I'm playing around by changing the local group size when enqueuing the kernel. These are the performance results I get with different sizes when generating a 400Mpixel image. All numbers are from the OpenCL profiler and exclude the final memory copy back to the OS. The image is 40992x10272 - both height and width are divisible by 48.
rows x columns
8x8: 397 MPixel/s
8x12: 505 MPixel/s
8x16: 523 MPixel/s
8x24: 521 MPixel/s
8x32: 520 MPixel/s
8x48: 520 MPixel/s
1x48: 321 MPixel/s
2x32: 424 MPixel/s
2x48: 523 MPixel/s
4x24: 519 MPixel/s
3x32: 525 MPixel/s
4x32: 525 MPixel/s
4x48: 525 MPixel/s
12x8: 490 MPixel/s
12x12:464 MPixel/s
12x24:505 MPixel/s
12x32:508 MPixel/s
12x48:433 MPixel/s
16x8: 499 MPixel/s
16x12:499 MPixel/s
16x16:472 MPixel/s
16x24:450 MPixel/s
16x32:440 MPixel/s
16x48:418 MPixel/s
Some of these numbers leave me baffled. While it is clear why I get best results with 48 columns (thanks to how SIMD operations work), I don't understand:
Thanks in advance
I answered to a similar question here that you might find interesting before reading the following.
Actually it already degrades when you use 12 rows. Memory access works by transaction. A transaction will fetch a certain number of bytes in one shot. Now if several workitems try to access several contiguous elements in an array it means that one transaction might be enough to serve them all.
Because you access the memory in this way:
output[get_global_id(0) * get_global_size(1) + get_global_id(1)] = out;
it means that the bigger the local size is in the dimension 0, the bigger the number of transaction will be since you have to access non contiguous elements (separated by get_global_size(1) elements). And global memory access is expensive.
So in the case of the 12/16 rows, you have at least 12/16 transactions needed. This lead to your second question:
Based on what I've just said before, it seems that the performance should be great, since the number of transactions would be minimal.
But here comes the problem of idling threads. The information you got regarding the 48 cores per SM is wrong as already pointed out by others. Threads are executed in group (called warp for NVIDIA) of 32 on NVIDIA hardware. Note these groups are called wavefront and can be up to 64 threads for AMD. Since you have in this case a workgroup composed of 48 threads (1 by 48), it means that 64 threads are scheduled. It is always a number of threads multiple of 32 that is scheduled because you can't execute a fraction of a warp.

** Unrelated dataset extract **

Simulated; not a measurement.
{"material": "amorphous Y₀.₇Lu₀.₃O₁.₅ on GaN", "family": "amorphous insulators on GaN and silicon carbide", "design": {"channel": "GaN", "host": "Y", "guest": "Lu", "share": 0.3, "nitrogen": 0}, "what": "one periodic stack of partly crystallised Y₀.₇Lu₀.₃O₁.₅ and GaN(0001), with two interfaces", "formula": "Ga120Lu12Y28H18N120O69", "method": "Quenched from the melt with the learned potential PET-MAD, and partly relaxed in r²SCAN with the channel's inner planes held. The barriers use this stack's line-up, HSE06 edges for the channel, and dielectric-dependent PBE0 edges for the vibrating glass. The channel is two mirrored halves, whose backs are capped with hydrogen and face each other across a gap.", "check_against_measurements": {"summary": "Barriers for holes were compared with 18 photoemission values from three groups, mostly of simple oxides on GaN. A change of insulator within one group's values was 0.63 eV off, against 1.03 eV for predicting no change, but among the metal oxides alone it was hardly better than predicting no change. Barriers for electrons failed the same check (1.6 eV off, no better than no change), and oxynitrides, the interface's own dipole and the other properties are unchecked.", "properties": {"barrier for holes": {"bar": "missed, with an error in a change of 0.63 eV, where 0.5 was allowed and predicting no change gives 1.03", "least_change_taken_as_resolved": "0.65 eV"}}, "failed": {"barrier for electrons": "an error in a change of 1.63 eV, against a bar of 0.50 and 1.60 for predicting no change"}}, "known_limit": "Against 12 measured cases on GaN and SiC, ten of this method's conduction edges were within about 0.8 eV, as often high as low. MgO's was about 3 eV too low, and that of an oxide of Al and Ti 1.5 eV too high. So a change in the barrier for electrons between insulators was no better than predicting none.", "caveats": ["By our own rule, a cell is partly crystallised if its cations' strongest Bragg peak is over half a perfect crystal's. Glassy ones have 0.15 to 0.4 of it, and some lie between.", "The hybrid's gaps of these glasses can miss those of real films by about 2 eV either way. Silica's is 9.9 eV against a measured 8.9 (Afanas'ev and Stesmans, 2000), and MgO's barriers on GaN are 2.3 eV for holes and 0.1 for electrons, against a measured 1.2 and 2.8 (Supardan and colleagues, 2019)."], "quench_ps": 13.8, "partly_crystallised": true, "strongest_bragg_peak_of_the_cations": 0.647, "barriers_ev": {"electrons": 0.759, "holes": 1.697}, "r2scan_gap_at_one_k_point_ev": 1.787, "largest_force_left_ev_angstrom": 0.052, "structure_from_learned_potential": {"lattice_angstrom": [[9.567, 5.524, 0.0], [-9.567, 5.524, 0.0], [0.0, 0.0, 45.405]], "sites_fractional": [["Ga", 0.993, 0.4967, 0.6174], ["Ga", 0.162, 0.8293, 0.618], ["Ga", 0.9962, 0.0002, 0.615], ["Ga", 0.1634, 0.3317, 0.6175], ["Ga", 0.3275, 0.6654, 0.6198], ["Ga", 0.329, 0.1681, 0.6183], ["Ga", 0.4953, 0.4986, 0.619], ["Ga", 0.6674, 0.836, 0.6195], ["Ga", 0.4988, 0.0008, 0.6096], ["Ga", 0.663, 0.3342, 0.6181], ["Ga", 0.8272, 0.6638, 0.6179], ["Ga", 0.8271, 0.1652, 0.6171], ["N", 0.1631, 0.6649, 0.604], ["N", 0.329, 0.9984, 0.6042], ["N", 0.1642, 0.1669, 0.6025], ["N", 0.3312, 0.5023, 0.6042], ["N", 0.4969, 0.8315, 0.6044], ["N", 0.4955, 0.3328, 0.604], ["N", 0.6617, 0.6672, 0.6044], ["N", 0.8281, 0.9994, 0.6028], ["N", 0.6628, 0.1687, 0.6022], ["N", 0.8289, 0.4983, 0.6029], ["N", 0.9969, 0.8306, 0.6036], ["N", 0.9952, 0.331, 0.6037], ["Ga", 0.1665, 0.6661, 0.561], ["Ga", 0.3308, 0.0, 0.5601], ["Ga", 0.1666, 0.1673, 0.5603], ["Ga", 0.3334, 0.5003, 0.5613], ["Ga", 0.4998, 0.8307, 0.5604], ["Ga", 0.4997, 0.3337, 0.5611], ["Ga", 0.666, 0.6665, 0.5613], ["Ga", 0.8322, 0.9997, 0.5604], ["Ga", 0.6683, 0.1691, 0.5594], ["Ga", 0.833, 0.4999, 0.5606], ["Ga", 0.9992, 0.8323, 0.5607], ["Ga", 0.9999, 0.3332, 0.5608], ["N", 0.0, 0.5, 0.5466], ["N", 0.1667, 0.8333, 0.5466], ["N", 0.0, 0.0, 0.5466], ["N", 0.1667, 0.3333, 0.5466], ["N", 0.3333, 0.6667, 0.5466], ["N", 0.3333, 0.1667, 0.5466], ["N", 0.5, 0.5, 0.5466], ["N", 0.6667, 0.8333, 0.5466], ["N", 0.5, 0.0, 0.5466], ["N", 0.6667, 0.3333, 0.5466], ["N", 0.8333, 0.6667, 0.5466], ["N", 0.8333, 0.1667, 0.5466], ["Ga", 0.0, 0.5, 0.5035], ["Ga", 0.1667, 0.8333, 0.5035], ["Ga", 0.0, 0.0, 0.5035], ["Ga", 0.1667, 0.3333, 0.5035], ["Ga", 0.3333, 0.6667, 0.5035], ["Ga", 0.3333, 0.1667, 0.5035], ["Ga", 0.5, 0.5, 0.5035], ["Ga", 0.6667, 0.8333, 0.5035], ["Ga", 0.5, 0.0, 0.5035], ["Ga", 0.6667, 0.3333, 0.5035], ["Ga", 0.8333, 0.6667, 0.5035], ["Ga", 0.8333, 0.1667, 0.5035], ["N", 0.1667, 0.6667, 0.4894], ["N", 0.3333, 1.0, 0.4894], ["N", 0.1667, 0.1667, 0.4894], ["N", 0.3333, 0.5, 0.4894], ["N", 0.5, 0.8333, 0.4894], ["N", 0.5, 0.3333, 0.4894], ["N", 0.6667, 0.6667, 0.4894], ["N", 0.8333, 1.0, 0.4894], ["N", 0.6667, 0.1667, 0.4894], ["N", 0.8333, 0.5, 0.4894], ["N", 0.0, 0.8333, 0.4894], ["N", 1.0, 0.3333, 0.4894], ["Ga", 0.1667, 0.6667, 0.4463], ["Ga", 0.3333, 1.0, 0.4463], ["Ga", 0.1667, 0.1667, 0.4463], ["Ga", 0.3333, 0.5, 0.4463], ["Ga", 0.5, 0.8333, 0.4463], ["Ga", 0.5, 0.3333, 0.4463], ["Ga", 0.6667, 0.6667, 0.4463], ["Ga", 0.8333, 1.0, 0.4463], ["Ga", 0.6667, 0.1667, 0.4463], ["Ga", 0.8333, 0.5, 0.4463], ["Ga", 0.0, 0.8333, 0.4463], ["Ga", 1.0, 0.3333, 0.4463], ["N", 0.0, 0.5, 0.4322], ["N", 0.1667, 0.8333, 0.4322], ["N", 0.0, 0.0, 0.4322], ["N", 0.1667, 0.3333, 0.4322], ["N", 0.3333, 0.6667, 0.4322], ["N", 0.3333, 0.1667, 0.4322], ["N", 0.5, 0.5, 0.4322], ["N", 0.6667, 0.8333, 0.4322], ["N", 0.5, 0.0, 0.4322], ["N", 0.6667, 0.3333, 0.4322], ["N", 0.8333, 0.6667, 0.4322], ["N", 0.8333, 0.1667, 0.4322], ["Ga", 0.0, 0.5, 0.3891], ["Ga", 0.1667, 0.8333, 0.3891], ["Ga", 0.0, 0.0, 0.3891], ["Ga", 0.1667, 0.3333, 0.3891], ["Ga", 0.3333, 0.6667, 0.3891], ["Ga", 0.3333, 0.1667, 0.3891], ["Ga", 0.5, 0.5, 0.3891], ["Ga", 0.6667, 0.8333, 0.3891], ["Ga", 0.5, 0.0, 0.3891], ["Ga", 0.6667, 0.3333, 0.3891], ["Ga", 0.8333, 0.6667, 0.3891], ["Ga", 0.8333, 0.1667, 0.3891], ["N", 0.1667, 0.6667, 0.375], ["N", 0.3333, 1.0, 0.375], ["N", 0.1667, 0.1667, 0.375], ["N", 0.3333, 0.5, 0.375], ["N", 0.5, 0.8333, 0.375], ["N", 0.5, 0.3333, 0.375], ["N", 0.6667, 0.6667, 0.375], ["N", 0.8333, 1.0, 0.375], ["N", 0.6667, 0.1667, 0.375], ["N", 0.8333, 0.5, 0.375], ["N", 0.0, 0.8333, 0.375], ["N", 1.0, 0.3333, 0.375], ["H", 0.3333, 1.0, 0.3526], ["H", 0.1667, 0.1667, 0.3526], ["H", 0.3333, 0.5, 0.3526], ["H", 0.5, 0.8333, 0.3526], ["H", 0.6667, 0.6667, 0.3526], ["H", 0.6667, 0.1667, 0.3526], ["H", 0.8333, 0.5, 0.3526], ["H", 0.0, 0.8333, 0.3526], ["H", 1.0, 0.3333, 0.3526], ["Ga", 0.9989, 0.5051, 0.9983], ["Ga", 0.1708, 0.8375, 0.0014], ["Ga", 0.0088, 0.0056, 0.9986], ["Ga", 0.1681, 0.3392, 0.9999], ["Ga", 0.3324, 0.6707, 0.9996], ["Ga", 0.3385, 0.1735, 0.9983], ["Ga", 0.4964, 0.506, 0.0002], ["Ga", 0.6713, 0.8366, 0.001], ["Ga", 0.5083, 0.0048, 0.999], ["Ga", 0.6682, 0.3372, 0.0023], ["Ga", 0.8346, 0.6705, 0.9998], ["Ga", 0.839, 0.1682, 0.998], ["N", 0.1662, 0.6685, 0.0144], ["N", 0.3403, 0.0071, 0.0134], ["N", 0.1717, 0.1726, 0.0135], ["N", 0.3322, 0.5048, 0.0147], ["N", 0.5023, 0.8362, 0.0137], ["N", 0.5, 0.3392, 0.0141], ["N", 0.6676, 0.6683, 0.0145], ["N", 0.8403, 0.0042, 0.0136], ["N", 0.6731, 0.1702, 0.014], ["N", 0.8356, 0.505, 0.0146], ["N", 0.0019, 0.8373, 0.0139], ["N", 0.9996, 0.3375, 0.0131], ["Ga", 0.1664, 0.6662, 0.057], ["Ga", 0.3349, 0.0016, 0.0566], ["Ga", 0.1676, 0.1674, 0.0566], ["Ga", 0.3332, 0.5006, 0.0572], ["Ga", 0.5, 0.8336, 0.0568], ["Ga", 0.4992, 0.3339, 0.057], ["Ga", 0.6668, 0.6665, 0.0572], ["Ga", 0.8348, 0.0011, 0.0567], ["Ga", 0.6679, 0.1666, 0.0569], ["Ga", 0.8346, 0.5011, 0.0572], ["Ga", 1.0, 0.834, 0.0569], ["Ga", 0.9995, 0.3339, 0.0563], ["N", 0.0, 0.5, 0.0713], ["N", 0.1667, 0.8333, 0.0713], ["N", 0.0, 0.0, 0.0713], ["N", 0.1667, 0.3333, 0.0713], ["N", 0.3333, 0.6667, 0.0713], ["N", 0.3333, 0.1667, 0.0713], ["N", 0.5, 0.5, 0.0713], ["N", 0.6667, 0.8333, 0.0713], ["N", 0.5, 0.0, 0.0713], ["N", 0.6667, 0.3333, 0.0713], ["N", 0.8333, 0.6667, 0.0713], ["N", 0.8333, 0.1667, 0.0713], ["Ga", 0.0, 0.5, 0.1144], ["Ga", 0.1667, 0.8333,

Therefore in this case you have a fourth of the threads that do nothing. And actually when you compare with the result you obtained for 2x32 (still 64 threads - 2 warps, but fully utilized) 321 MPixel/s is pretty much 3/4 of 424 MPixel/s.
It is worth noting also this result: 2x48: 523 MPixel/s. In this case your workgroup size is 96 a multiple of 32. So no idling threads.

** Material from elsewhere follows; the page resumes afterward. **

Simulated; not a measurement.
{"formula": "Cs2LiPuAt6", "space_group": "Fm-3m", "property": "Bader charges", "method": {"name": "r²SCAN+rVV10, with Bader's analysis of the density", "program": "our DFT code", "known_error": "In our tests on over 100 crystals, our DFT code's and VASP's mean charges of an element differed by 0.01 e in the median, and by about 0.3 e at most, in perchlorates, where our DFT code's match a calculation with all the electrons."}, "notes": ["A Bader charge is not an oxidation state: in a salt it's usually smaller, and in an alloy it also counts how the atoms share the space.", "Our own script averages the atoms' charges, and gives any maximum of the density on a bond between two like atoms of a non-metal or metalloid to those atoms.", "Electrons between the atoms, as in an electride, count as an atom's unless the density has a maximum there.", "The values leave out spin–orbit coupling.", "The remaining notes are on the crystal's structure and ground state.", "Nearly all the compounds of At from which the hull is built are copies of like elements' compounds, so a missing competing phase is likelier than usual.", "Spin–orbit coupling, left out unless a result names it, is strong in At. In our r²SCAN tests it raised four astatides' formation energies by 0.2 eV per At atom, lowered KAtF₄'s by as much, and narrowed the astatides' gaps by up to 0.9 eV.", "A partly filled 5f shell has several states in r²SCAN, and a calculation can end in one that is up to 0.1 eV per atom above the lowest, with another gap and another ranking of the magnetic orders. In our tests, r²SCAN's volumes for metals with moments on plutonium ran from 6% too small to 10% too large.", "The ground state's moments on plutonium are the spins alone, without the orbital moments that spin–orbit coupling brings. The real moments on plutonium, and their order, may be quite different, and in many such metals they vanish.", "DFT can miss strong correlation in the 5f bands of plutonium, so the real states at the Fermi level may be quite different.", "The ground state's two gaps alone don't show whether spin–orbit coupling has inverted the bands.", "r²SCAN+rVV10 can give a metal moments that are too large, or that the real one lacks, and can choose the wrong order."], "caution": "The crystal's structure or ground state is in some doubt; see the notes after the results.", "structure": {"cell": {"a": 12.3}, "sites": [["Cs", "8c", 0.25, 0.25, 0.25], ["Li", "4a", 0, 0, 0], ["Pu", "4b", 0.5, 0.5, 0.5], ["At", "24e", 0.2439, 0, 0]], "relaxed_in": "r²SCAN+rVV10", "starting_structure": "a guess, made by putting other elements into another crystal's structure, with its cell estimated from like compounds, by learned potentials and a fit to DFT's volumes"}, "values": {"mean_charges_e": {"Cs": 0.85, "Li": 0.9, "Pu": 1.64, "At": -0.7}, "mean_basin_volumes_Å3": {"Cs": 44.7, "Li": 4.2, "Pu": 23.3, "At": 57.9}}, "ground_state": {"method": "r²SCAN+rVV10", "program": "our DFT code", "energy_above_hull_meV_per_atom": 37, "magnetic_order": "ferromagnetic", "kind_of_order_is_decided_in_this_method": false}, "notes_on_the_results": {"notes": ["The remaining notes are on the crystal's structure and ground state.", "The magnetic order is undecided, since an order that lay near or below parallel spins in rougher runs has no final run on this structure.", "A distortion to a lower symmetry strains the crystal by up to 1.2% and shifts atoms by up to 0.02 Å, which is averaged out in the structure that is given."]}, "run_times": {"this_property": ["Our DFT code, r²SCAN+rVV10 single point with Bader charges (20 atoms, 108 k-points, spin-polarised): 5.2 min on 16 vCPUs (Intel Xeon)."]}}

Well, the answer comes from the two previous ones: You use multiple of 32, and you keep the number of threads in the dimension 0 relatively small. But let's have a closer look to your results:
2x32: 424 MPixel/s
3x32: 525 MPixel/s
4x32: 525 MPixel/s
8x32: 520 MPixel/s
16x32: 440 MPixel/s
The decrease of performance for the two last lines is easily explained with what was said. However, the increase of performance between the first and the second line is not.

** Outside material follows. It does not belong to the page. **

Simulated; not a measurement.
{"material": "Pt₃Sn(111) on ZnO(11−20) (wurtzite structure)", "family": "metal films on oxides and halides", "design": {"metal": "Pt3Sn(111)", "substrate": "ZnO(11-20)"}, "interface": "Pt₃Sn(111) on ZnO(11−20) (wurtzite structure)", "metal_structure": "L1₂", "model": "A clean film on a clean face, at 0 K. It is strained to a common cell with at least six of its atoms to a layer, and never to a smaller one or a multiple of that, even where the two lattices match, so it usually meets the face at many different sites. The work of adhesion is the work to part them, or twice the metal's surface energy if that is less. The contact angle follows from it by the Young–Dupré equation.", "method": "r²SCAN+rVV10 with PAW at 450 eV, in the DFT code. The learned potential PET-MAD searched for the face's reconstruction and the film's placing, and DFT relaxed the lowest that it found, with the ceramic's lower half held and the film's outer layers rigid. There is no dipole correction. Each material's crystal and surface energy, and an insulator's band edges, were calculated once beforehand, and aren't among this design's timed runs.", "check_against_measurements": {"summary": "The work of adhesion was compared with published wetting, mostly read at second hand (Harding 1970, Ogino 1973, Li 1992, Gladkikh 2015, and others). Nearly all is of liquid drops, whose works were divided by 0.78, the median ratio of the liquids' measured tensions to the calculated surface energies. On 46 pairs, changes were 0.73 J/m² off, against 0.84 for predicting none, but changes of substrate alone were no better than predicting none, and Fe, Co and Ni on silica came out about 1 J/m² too low. So the least change is supported only for a change of metal. A single contact angle, fitted to all pairs, does better, at 0.60. Pairs that reacted in the laboratory were left out, though some are allowed here, such as Ti on MgO. The angle was not scored, and the height and the barrier are unchecked. Three pairs that were found later, on Y₂O₃ and BaTiO₃, were missed by 0.4 to 0.6 J/m², and leave those figures nearly as they are. Only 16 of the listed crystals were compared, so the rest are unchecked, as are films of Sb, Bi and compounds.", "properties": {"work of adhesion": {"bar": "missed, with an error in a change of 0.73 J/m² where at most 0.45 was allowed, and 73% of signs right where 80% were needed", "least_change_taken_as_resolved": "0.8 J/m²"}}, "failed": {"a work of adhesion's change between two substrates": "an error in a change of 0.68 J/m², against a bar of 0.45 and 0.60 for predicting no change"}}, "warnings": ["A barrier below about 1 eV may be no barrier at all, since r²SCAN's Fermi level stops near its own conduction edge, which lies up to 0.8 eV below HSE06's.", "The film is perfectly ordered, and none of its elements is let gather at a face. Its contact angle is only formal."], "caution": "Some of these results are doubtful; see the notes after them.", "work_of_adhesion_J_per_m2": 1.62, "work_to_part_J_per_m2": 1.62, "work_to_part_before_sides_relax_J_per_m2": 2.36, "work_to_part_by_PET_MAD_J_per_m2": 1.07, "given_back_as_sides_relax_J_per_m2": {"film": 0.23, "ceramic": 0.52}, "contact_angle_degrees": 93, "metal_surface_energy_J_per_m2": 1.71, "ceramic_surface_energy_mean_of_both_faces_J_per_m2": 1.36, "first_layer_above_highest_ceramic_atom_angstrom": 2.19, "first_layer_to_nearest_ceramic_atom": {"Pt–Zn": {"least_angstrom": 2.48, "mean_angstrom": 2.66, "film_atoms": 6, "film_atoms_near_the_least": 4, "near_means_within_angstrom": 0.35}, "Pt–O": {"least_angstrom": 2.21, "mean_angstrom": 3.05, "film_atoms": 6, "film_atoms_near_the_least": 2, "near_means_within_angstrom": 0.35}, "Sn–Zn": {"least_angstrom": 2.86, "mean_angstrom": 3.0, "film_atoms": 2, "film_atoms_near_the_least": 2, "near_means_within_angstrom": 0.35}, "Sn–O": {"least_angstrom": 2.14, "mean_angstrom": 2.15, "film_atoms": 2, "film_atoms_near_the_least": 2, "near_means_within_angstrom": 0.35}}, "in_the_top_angstrom_of_a_cell_of_the_bare_face": "2 O and 2 Zn", "area_angstrom2": 58.0, "film_principal_strains": [0.058, -0.0148], "angle_as_laid_between_film_shortest_in_plane_bond_and_face_shortest_repeat_degrees": 28.3, "k_mesh": [5, 3, 1], "electron_barrier_with_HSE06_edges_eV": 0.4, "ceramic_HSE06_gap_on_its_mesh_eV": 2.56, "barrier_range_over_the_middle_atoms_eV": 0.17, "barrier_definition": "The bulk's HSE06 conduction edge, lined up on the electrostatic potential at the slab's middle atoms, less the slab's r²SCAN+rVV10 Fermi level. The range is the span of those atoms' line-ups. That span is between single sites of a thin, relaxed slab, and isn't the mean's error. In 173 test designs the innermost atoms alone moved the mean by at most about 0.25 eV.", "bulk_HSE06_and_r2SCAN_edges_seconds_on_16_CPUs": 14, "crystals": ["Pt₃Sn is indexed in Pm-3m, with a = 4.010 Å, as DFT relaxed it. It started from the Crystallography Open Database's entry 1523555, which PET-MAD relaxed first."], "structure_relaxed_by_PET_MAD": {"cell_angstrom": [[-5.586, 0.0, 0.0], [0.0, -10.391, 0.0], [0.0, 0.0, 28.249]], "elements": ["Zn", "Zn", "Zn", "Zn", "O", "O", "O", "O", "Zn", "Zn", "Zn", "Zn", "O", "O", "O", "O", "Zn", "Zn", "Zn", "Zn", "O", "O", "O", "O", "Zn", "Zn", "O", "O", "Zn", "Zn", "O", "O", "Zn", "Zn", "O", "O", "Zn", "Zn", "O", "O", "Zn", "Zn", "Zn", "Zn", "O", "O", "O", "O", "Pt", "Pt", "Pt", "Pt", "Pt", "Pt", "Sn", "Sn", "Pt", "Pt", "Pt", "Pt", "Pt", "Pt", "Sn", "Sn", "Pt", "Pt", "Pt", "Pt", "Pt", "Pt", "Sn", "Sn", "Pt", "Pt", "Pt", "Pt", "Pt", "Pt", "Sn", "Sn"], "positions_angstrom": [[-3.511, -0.114, 5.737], [-3.511, -5.309, 5.737], [-2.074, -2.711, 5.732], [-2.074, -7.906, 5.732], [-3.763, -1.941, 5.5], [-3.763, -7.137, 5.5], [-1.825, -4.538, 5.5], [-1.825, -9.733, 5.5], [-0.907, -10.369, 7.08], [-0.907, -5.173, 7.08], [-4.68, -2.575, 7.082], [-4.68, -7.77, 7.082], [-0.948, -1.95, 7.118], [-0.948, -7.146, 7.118], [-4.639, -4.547, 7.119], [-4.639, -9.743, 7.119], [-3.724, -0.002, 8.748], [-3.724, -5.197, 8.748], [-1.862, -2.6, 8.748], [-1.862, -7.795, 8.748], [-3.724, -1.973, 8.748], [-3.724, -7.169, 8.748], [-1.862, -4.571, 8.748], [-1.862, -9.767, 8.748], [-0.899, -0.011, 10.331], [-0.976, -5.202, 10.37], [-0.934, -1.983, 10.383], [-0.944, -7.18, 10.389], [-4.656, -2.607, 10.348], [-4.659, -7.783, 10.356], [-4.699, -4.579, 10.349], [-4.624, -9.762, 10.373], [-3.626, -10.406, 11.924], [-3.839, -5.185, 11.996], [-3.697, -1.978, 11.964], [-3.718, -7.155, 11.98], [-1.83, -2.599, 12.033], [-1.869, -7.81, 12.007], [-1.977, -4.569, 11.959], [-1.767, -9.779, 12.0], [-0.771, 0.041, 13.564], [-1.248, -5.246, 13.608], [-4.568, -2.588, 13.591], [-4.612, -7.681, 13.622], [-0.852, -1.921, 13.58], [-0.933, -7.205, 13.621], [-4.907, -4.587, 13.529], [-4.457, -9.691, 13.55], [-3.643, -2.222, 15.921], [-1.022, -7.458, 15.809], [-2.168, -4.864, 15.948], [-0.829, -10.142, 16.071], [-0.934, -2.452, 15.712], [-3.797, -7.286, 15.996], [0.714, -4.757, 15.678], [-3.526, -9.979, 15.473], [-1.074, -3.586, 18.152], [-4.07, -9.134, 18.056], [0.201, -6.26, 18.13], [-2.448, -1.06, 18.194], [-3.883, -3.806, 18.17], [-1.268, -8.704, 18.235], [-2.548, -6.304, 18.208], [0.335, -1.245, 18.032], [-3.994, -5.317, 20.434], [-1.201, -10.512, 20.434], [0.195, -2.719, 20.434], [-2.598, -7.915, 20.434], [-1.201, -5.317, 20.434], [-3.994, -10.512, 20.434], [-2.598, -2.719, 20.434], [0.195, -7.915, 20.434], [-3.994, -1.853, 22.749], [-1.201, -7.049, 22.749], [-2.598, -4.451, 22.749], [0.195, -9.647, 22.749], [-1.201, -1.853, 22.749], [-3.994, -7.049, 22.749], [0.195, -4.451, 22.749], [-2.598, -9.647, 22.749]]}, "structure_relaxed_by_DFT": {"cell_angstrom": [[-5.586, 0.0, 0.0], [0.0, -10.391, 0.0], [0.0, 0.0, 28.249]], "elements": ["Zn", "Zn", "Zn", "Zn", "O", "O", "O", "O", "Zn", "Zn", "Zn", "Zn", "O", "O", "O", "O", "Zn", "Zn", "Zn", "Zn", "O", "O", "O", "O", "Zn", "Zn", "O", "O", "Zn", "Zn", "O", "O", "Zn", "Zn", "O", "O", "Zn", "Zn", "O", "O", "Zn", "Zn", "Zn", "Zn", "O", "O", "O", "O", "Pt", "Pt", "Pt", "Pt", "Pt", "Pt", "Sn", "Sn", "Pt", "Pt", "Pt", "Pt", "Pt", "Pt", "Sn", "Sn", "Pt", "Pt", "Pt", "Pt", "Pt", "Pt", "Sn", "Sn", "Pt", "Pt", "Pt", "Pt", "Pt", "Pt", "Sn", "Sn"], "positions_angstrom": [[-3.511, -0.114, 5.737], [-3.511, -5.309, 5.737], [-2.074, -2.711, 5.732], [-2.074, -7.906, 5.732], [-3.763, -1.941, 5.5], [-3.763, -7.137, 5.5], [-1.825, -4.538, 5.5], [-1.825, -9.733, 5.5], [-0.907, -10.369, 7.08], [-0.907, -5.173, 7.08], [-4.68, -2.575, 7.082], [-4.68, -7.77, 7.082], [-0.948, -1.95, 7.118], [-0.948, -7.146, 7.118], [-4.639, -4.547, 7.119], [-4.639, -9.743, 7.119], [-3.724, -0.002, 8.748], [-3.724, -5.197, 8.748], [-1.862, -2.6, 8.748], [-1.862, -7.795, 8.748], [-3.724, -1.973, 8.748], [-3.724, -7.169, 8.748], [-1.862, -4.571, 8.748], [-1.862, -9.767, 8.748], [-0.892, -0.015, 10.333], [-0.986, -5.208, 10.376], [-0.938, -1.982, 10.368], [-0.947, -7.182, 10.377], [-4.665, -2.62, 10.342], [-4.664, -7.783, 10.356], [-4.713, -4.585, 10.332], [-4.623, -9.758, 10.356], [-3.613, -10.413, 11.906], [-3.868, -5.181, 12.003], [-3.709, -1.979, 11.937], [-3.721, -7.146, 11.962], [-1.845, -2.606, 12.02], [-1.88, -7.813, 12.002], [-2.009, -4.565, 11.931], [-1.758, -9.774, 11.986], [-0.758, 0.046, 13.555], [-1.301, -5.243, 13.588], [-4.592, -2.548, 13.57], [-4.624, -7.683, 13.594], [-0.87, -1.908, 13.538], [-0.92, -7.18, 13.57], [-4.968, -4.555, 13.484], [-4.441, -9.676, 13.506], [-3.713, -2.218, 15.896], [-1.025, -7.444, 15.77], [-2.222, -4.84, 15.909], [-0.793, -10.096, 16.022], [-1.012, -2.412, 15.686], [-3.806, -7.271, 15.967], [0.658, -4.752, 15.613], [-3.519, -9.992, 15.426], [-1.122, -3.586, 18.116], [-4.062, -9.145, 17.99], [0.216, -6.256, 18.08], [-2.438, -1.047, 18.114], [-3.928, -3.814, 18.106], [-1.26, -8.703, 18.183], [-2.532, -6.285, 18.169], [0.329, -1.238, 17.993], [-3.975, -5.325, 20.366], [-1.182, -10.52, 20.366], [0.215, -2.727, 20.366], [-2.578, -7.922, 20.366], [-1.182, -5.325, 20.366], [-3.975, -10.52, 20.366], [-2.578, -2.727, 20.366], [0.215, -7.922, 20.366], [-3.975, -1.861, 22.681], [-1.182, -7.056, 22.681], [-2.578, -4.459, 22.681], [0.215, -9.654, 22.681], [-1.182, -1.861, 22.681], [-3.975, -7.056, 22.681], [0.215, -4.459, 22.681], [-2.578, -9.654, 22.681]]}, "notes_on_the_results": {"warnings": ["The first layer's atoms have moved sideways against one another by 0.6 Å in rms, so that layer has turned or rearranged under the rest of the film, and the results are for that structure. In PET-MAD this placing takes 1.07 J/m² to part, against a median of 1.05 for all 16."]}, "run_times": ["search of a film's placings with PET-MAD (80 atoms): 77 s on 16 vCPUs (AMD EPYC).", "r²SCAN+rVV10 relaxation of a slab, 5 runs (32 to 80 atoms): 54 to 479 s each on 16 vCPUs (AMD EPYC, Intel Xeon).", "r²SCAN+rVV10 levels of a slab (80 atoms): 181 s on 16 vCPUs (Intel Xeon)."]}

The increase of performance comes form somewhere else in this case. The fact that in the second case enough warps run on the same SM to hide the access memory latency. You see the REFERRED_WORK_GROUP_SIZE_MULTIPLE value says only that you should try to use a MULTIPLE of this value for best performance. Several warps can be scheduled on the same SM at the same time.
So, how does it work? Let's take the 3x32 case. You have a workgroup composed of 3 warps. Since they belong to the same workgroup they are scheduled on the same SM as required by the OpenCL standard (if it wasn't the case, sync between threads within a workgroup wouldn't be possible).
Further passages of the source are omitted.